Tempest. WITH: The Two Gentlemen of Verona

Shakespeare

"HOW BEAUTEOUS MANKIND IS! O BRAVE NEW WORLD, THAT HAS SUCH PEOPLE IN'T!": SHAKESPEARE'S LAST PLAY THE TEMPEST WITH THE TWO GENTLEMEN OF VERONA, EXTRACTED FROM THE THIRD FOLIO, 1664, HANDSOMELY BOUND

SHAKESPEARE. The Tempest. WITH: The Two Gentlemen of Verona. [London: Printed for P.C., 1664]. Folio (8-1/2 by 12-3/4 inches), period-style three-quarter calf gilt, red morocco spine labels, marbled boards; 19 leaves. $6200.

The complete text of Shakespeare's last play, The Tempest, and of The Two Gentlemen of Verona, from the rare and important Third Folio, on 19 original leaves. Handsomely bound.

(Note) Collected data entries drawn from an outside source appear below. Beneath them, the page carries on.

{"compound": "β-Zr2N2S", "system": "uniaxial [1-100] strain of +1.5%", "method": "DFT-r2SCAN", "harmonic average of the effective mass of holes over crystal directions [m_e]": 0.485, "ΔE vs. the undeformed cell [meV/atom]": 1.928, "uniaxial stress (tension positive) [GPa]": 2.835}
{"compound": "MnFeCo2", "space_group": "P2/m", "system": "-1.2% biaxial strain in the (010) plane", "method": "MEAM (force field)", "ΔE vs. the undeformed cell [meV/atom]": 3.546, "mean in-plane normal stress in the tension-positive convention [GPa]": -4.260}
{"compound": "fluorite-type ZrH2", "method": "DFT-PBE", "remark": "doubtful: the cell is unstable against strain in DFT", "c11 [GPa]": 90.13, "c12 [GPa]": 157.9, "c44 [GPa]": -32.34}
{"compound": "YGa3Al2N6", "space_group": "P3m1", "method": "DFT-r2SCAN", "atomic volume [A^3/atom]": 12}
{"compound": "TaSbO5", "space_group": "I4mm", "method": "DFT-PBE", "remark": "without LO-TO splitting", "highest optical phonon frequency at Γ [cm^-1]": 944}
{"compound": "Cd2HgTe3", "space_group": "I-4m2", "system": "-2.4% biaxial (001) strain at constant perpendicular cell length", "method": "PET-OMAD-S (machine-learned potential)", "wavenumber of the lowest-lying optical phonon at the Brillouin zone centre (negative if imaginary) [cm^-1]": 14.02}
{"compound": "Li2Cd2NAs", "space_group": "R3m", "system": "at 15 GPa", "method": "DFT-PBEsol", "density of states N(E) averaged over approximately EF ± 0.2 eV [states/eV per atom]": 0.084}
{"compound": "InGaP2", "space_group": "P3m1", "method": "GW (G0W0 from PBE)", "theoretical Eg [eV]": 1.1, "experimental value": "Ga0.5In0.5P (alloy, F-43m): band gap 1.9 eV (298 K, direct, random alloy (disordered Ga/In))"}
{"compound": "Ca2SSe", "space_group": "P-6m2", "method": "DFT (LDA)", "atomic volume [A^3/atom]": 28}
{"compound": "double perovskite ScPb2SbO6", "method": "r2SCAN+rVV10", "remark": "doubtful: it includes the strain energy of another functional's geometry", "formation energy from the elements [eV atom⁻¹]": -2.2}
{"compound": "LiCoCrF6", "space_group": "P-31c", "method": "DFT-r2SCAN", "magnetic moment per atom [μB per atom]": 0.3}
{"compound": "Cd2NF", "space_group": "R-3m", "system": "uniaxial [0001] strain of +0.5%", "method": "RPBE", "density of states N(E) averaged over approximately EF ± 0.2 eV [states/eV per atom]": 0.128, "ΔE vs. the undeformed cell [meV/atom]": 0.065, "uniaxial stress (tension positive) [GPa]": 0.363}
{"compound": "NbMo5", "space_group": "Cmmm", "method": "RPBE", "theoretical Eg [eV]": 0.0}
{"compound": "Ge3Sn", "space_group": "P-4m2", "method": "GFN1-xTB (tight binding)", "atomic volume [A^3/atom]": 26}
{"compound": "GaAlO3", "space_group": "P21", "system": "uniaxial [100] strain of +0.75%", "method": "HSE06@PBE", "theoretical smallest direct gap [eV]": 5.150, "experimental value": "GaAlO3 (alloy, R-3c): band gap 6.45 eV (film, XPS energy-loss onset)"}
{"compound": "V2AlC MAX phase", "space_group": "P63/mmc", "method": "DFT-r2SCAN", "atomic volume [A^3/atom]": 12}
{"compound": "Pb2TiTaO6", "space_group": "P4/mmm", "method": "DFT-PBE", "atomic volume [A^3/atom]": 13}
{"compound": "CoNiGeSi", "space_group": "Pmn21", "system": "-1.2% biaxial strain in the (001) plane", "method": "DFT-PBE", "remark": "doubtful", "shortest center-to-vertex distance in the Co coordination polyhedron [Å]": 2.338, "maximum first-shell bond length around cobalt [Å]": 2.813}
{"compound": "Fe6CoPd", "space_group": "Amm2", "system": "applied [100]–[010] shear of +1.5%", "method": "DFT-PBEsol", "theoretical Eg [eV]": 0.0}
{"compound": "InGa7P5As3", "space_group": "Cm", "method": "MACE-MPA-0 (machine-learned potential)", "Hill shear modulus [GPa]": 39.51, "aggregate Young's modulus Y (VRH) [GPa]": 100.8, "polycrystalline Poisson's ratio ν (Hill average)": 0.276, "Vickers hardness HV from an empirical formula [GPa]": 5.966, "polycrystalline longitudinal elastic wave velocity vl [km/s]": 5.317, "transverse wave speed cT in a polycrystalline solid [km/s]": 2.957}
{"compound": "SbGaNAs", "space_group": "Pm", "method": "DFT-PBE", "crystallographic density Dx [g/cm³]": 5.764, "nearest-neighbor distance averaged over all atoms [Å]": 2.188, "cell parameter a [Å]": 6.782, "lattice parameter b [Å]": 3.350, "cell length c [Å]": 14.34, "β (conventional cell) [degrees]": 97.41}
{"compound": "RuSi2", "space_group": "Fm-3m", "method": "PET-OMat-S (machine-learned potential)", "formation energy from the elements [eV atom⁻¹]": -0.3, "experimental value": "RuSi2 (phase not stated): formation enthalpy -0.231 eV/atom (298 K)"}
{"compound": "InAl2AsBi2", "space_group": "Cm", "method": "SCAN", "remark": "doubtful: it includes the strain energy of another functional's geometry", "formation energy from the elements [eV atom⁻¹]": -0.1}
{"compound": "La2CH2", "space_group": "I-4m2", "method": "DFT-PBEsol", "atomic volume [A^3/atom]": 25}
{"compound": "calcite-type GaBO3", "method": "MACE-MPA-0 (machine-learned potential)", "atomic volume [A^3/atom]": 9, "experimental value": "volume 8.53 Å³/atom (100 K, diffraction)"}
{"compound": "In4P2AsSb", "space_group": "R3m", "method": "DFT-PBE", "remark": "without LO-TO splitting", "highest optical phonon frequency at Γ [cm^-1]": 298}
{"compound": "HfZrTaN3", "space_group": "P3m1", "method": "DFT-PBEsol", "crystallographic density Dx [g/cm³]": 12.21, "nearest-neighbor distance averaged over all atoms [Å]": 2.217, "cell parameter a [Å]": 3.165, "cell length c [Å]": 7.724, "average distance from the Ta site to its 6 nearest neighbors [Å]": 2.201}
{"compound": "NbSSe", "system": "2D form, biaxial in-plane strain ε = +1%", "method": "DFT-r2SCAN", "wavenumber of the lowest-lying optical phonon at the Brillouin zone centre (negative if imaginary) [cm^-1]": 154.7}
{"compound": "Hf3NbO8", "space_group": "P4/mmm", "method": "DFT-PBE", "remark": "without LO-TO splitting", "highest optical phonon frequency at Γ [cm^-1]": 664}
{"compound": "CsInS2", "space_group": "I4/mcm", "method": "MACE-MPA-0 (machine-learned potential)", "remark": "without LO-TO splitting", "highest optical phonon frequency at Γ [cm^-1]": 308}
{"compound": "YInTe2Cl2", "system": "2D form, biaxial in-plane strain ε = +2.4%", "method": "revPBE", "harmonic average of the effective mass of holes over crystal directions [m_e]": 0.793}
{"compound": "LiCu3", "space_group": "I4/mmm", "system": "biaxially strained by -1.5% in the (110) plane", "method": "DFT-PBE", "cell parameter a [Å]": 3.647, "cell length c [Å]": 7.236, "crystallographic density Dx [g/cm³]": 6.823, "nearest-neighbor distance averaged over all atoms [Å]": 2.542, "shortest center-to-vertex distance in the Cu coordination polyhedron [Å]": 2.542, "maximum first-shell bond length around copper [Å]": 2.615}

The four folios of Shakespeare are the first four editions of Shakespeare's collected plays. These were the only collected editions printed in the 17th century (a 1619 attempt at a collected edition in quarto form was never completed). The 1664 second issue of the Third Folio (from which this play was taken), is the first to include Pericles (along with six other spurious plays) and is therefore the first complete edition of Shakespeare's plays. The Third Folio is believed to be the scarcest of the four great 17th-century folio editions, a large part of the edition presumed destroyed in the Great London Fire of 1666. "The folios are incomparably the most important work in the English language" (W.A. Jackson, Pforzheimer Catalogue).

Leaves A1 to D1 contain The Tempest and The Two Gentlemen of Verona. The Tempest was written sometime around 1610-11, and is most probably Shakespeare's last play and certainly one of his best. Featuring such well-known characters as Prospero, Miranda, Ariel and Caliban, The Tempest, with it's plot device of a shipwreck on a remote island, is often thought to be based in part on William Strachey's account of the shipwreck of the Sea Venture on Bermuda while en route to Virginia in 1609; the setting and the character of Caliban (a near-anagram for "cannibal") has reignited interest in the play in recent years as demonstrating Shakespeare's awareness of and commentary on the early stages of European colonialism. The Two Gentlemen of Verona is now thought of as the first play Shakespeare wrote, sometime around 1590-91, and shows the Bard's work at the very beginning of his career, displaying a comedic interest in love and friendship. The facsimile title page and frontispiece reproduce these pages of the second issue of the Third Folio, bearing the date 1664 in the imprint rather than 1663. See STC 22274; Jaggard, 496.

All leaves show some edge-trimming and light wear, particularly the first four leaves which have had margins restored, possibly from fire or smoke damage. Some leaves with minor archival repairs; first two leaves with just a few letters in lower corner supplied in neat pen-and-ink facsimile, from catchword on rectos and beginnings of one or two lines of text on versos, with jusrt a few words affacting readability. Binding fine and attractive.